DOCUMENT SEGMENT:
Chris Mungall cjm at fruitfly.org
Mon Jan 28 10:45:46 PST 2008


On Jan 28, 2008, at 10:11 AM, Chris Mungall wrote:

>
> I don't think we should overload names or file paths.
>
> If gene_association.mgi.gz currently means all associations, we  
> shouldn't change this, even with lead time: if we want to change  
> the meaning we should obsolete the URL/file path.
>
> I think the options are:
>
> [1] maintain 3 files:
>
> gene_association.<ORG>.gz
> gene_association.<ORG>.iea_annotations.gz
> gene_association.<ORG>.non-iea_annotations.gz
>
> [2] maintain 2 files:
>
> gene_association.<ORG>.iea_annotations.gz
> gene_association.<ORG>.non-iea_annotations.gz
>
> (and force people to cat if they want [1])
>

Oops, I switched numbers halfway through (thanks JohnM); strike:

> There is no requirement to give users a lead time for [2]. There  
> would have to be a lead time for [1], and [2] would be a necessary  
> intermediate step towards [1] to give software time to adjust.
>
> If nobody can remember why this is important I suggest going with [2].

should be:

There is no requirement to give users a lead time for [1]. There  
would have to be a lead time for [2], and [1] would be a necessary  
intermediate step towards [2] to give software time to adjust.

WORK INSTRUCTION:
Using the email about gene association files above, answer these questions.
1. What does the email say should be obsoleted if the meaning of gene_association.mgi.gz is to change?
2. How many files would be maintained under option [1]?
3. Who is thanked in connection with the switched numbers?

RECORD SET:
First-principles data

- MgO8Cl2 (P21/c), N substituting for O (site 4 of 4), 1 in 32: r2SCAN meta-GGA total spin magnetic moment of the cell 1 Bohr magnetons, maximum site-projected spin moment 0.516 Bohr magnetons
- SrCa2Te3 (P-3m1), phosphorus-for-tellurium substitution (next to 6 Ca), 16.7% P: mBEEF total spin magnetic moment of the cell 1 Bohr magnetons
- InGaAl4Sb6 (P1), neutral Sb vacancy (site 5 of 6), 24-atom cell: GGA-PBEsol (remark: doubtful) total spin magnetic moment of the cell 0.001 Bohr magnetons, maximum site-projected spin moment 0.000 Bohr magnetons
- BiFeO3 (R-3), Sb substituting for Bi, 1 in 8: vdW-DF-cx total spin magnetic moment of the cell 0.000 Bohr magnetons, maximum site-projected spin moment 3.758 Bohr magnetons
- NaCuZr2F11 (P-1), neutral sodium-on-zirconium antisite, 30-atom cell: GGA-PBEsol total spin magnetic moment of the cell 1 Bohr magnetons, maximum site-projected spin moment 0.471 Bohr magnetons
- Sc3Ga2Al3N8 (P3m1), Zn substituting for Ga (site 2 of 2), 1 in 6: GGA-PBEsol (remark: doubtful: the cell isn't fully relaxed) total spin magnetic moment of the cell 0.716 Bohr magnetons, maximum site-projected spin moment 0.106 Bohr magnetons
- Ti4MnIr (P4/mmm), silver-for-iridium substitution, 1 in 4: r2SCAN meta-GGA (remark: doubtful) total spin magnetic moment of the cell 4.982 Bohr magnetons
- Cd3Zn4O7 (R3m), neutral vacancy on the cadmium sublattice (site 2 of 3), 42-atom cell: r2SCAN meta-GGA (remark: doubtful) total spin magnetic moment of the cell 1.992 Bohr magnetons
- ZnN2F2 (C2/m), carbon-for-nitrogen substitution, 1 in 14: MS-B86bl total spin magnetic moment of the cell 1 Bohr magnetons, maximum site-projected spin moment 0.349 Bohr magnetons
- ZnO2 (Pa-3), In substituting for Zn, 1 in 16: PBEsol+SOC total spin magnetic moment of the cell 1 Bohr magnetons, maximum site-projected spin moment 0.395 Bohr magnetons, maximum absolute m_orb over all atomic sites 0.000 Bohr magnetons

COMPLETED EXERCISE:
1. The URL/file path should be obsoleted.
2. Three files would be maintained.
3. JohnM is thanked.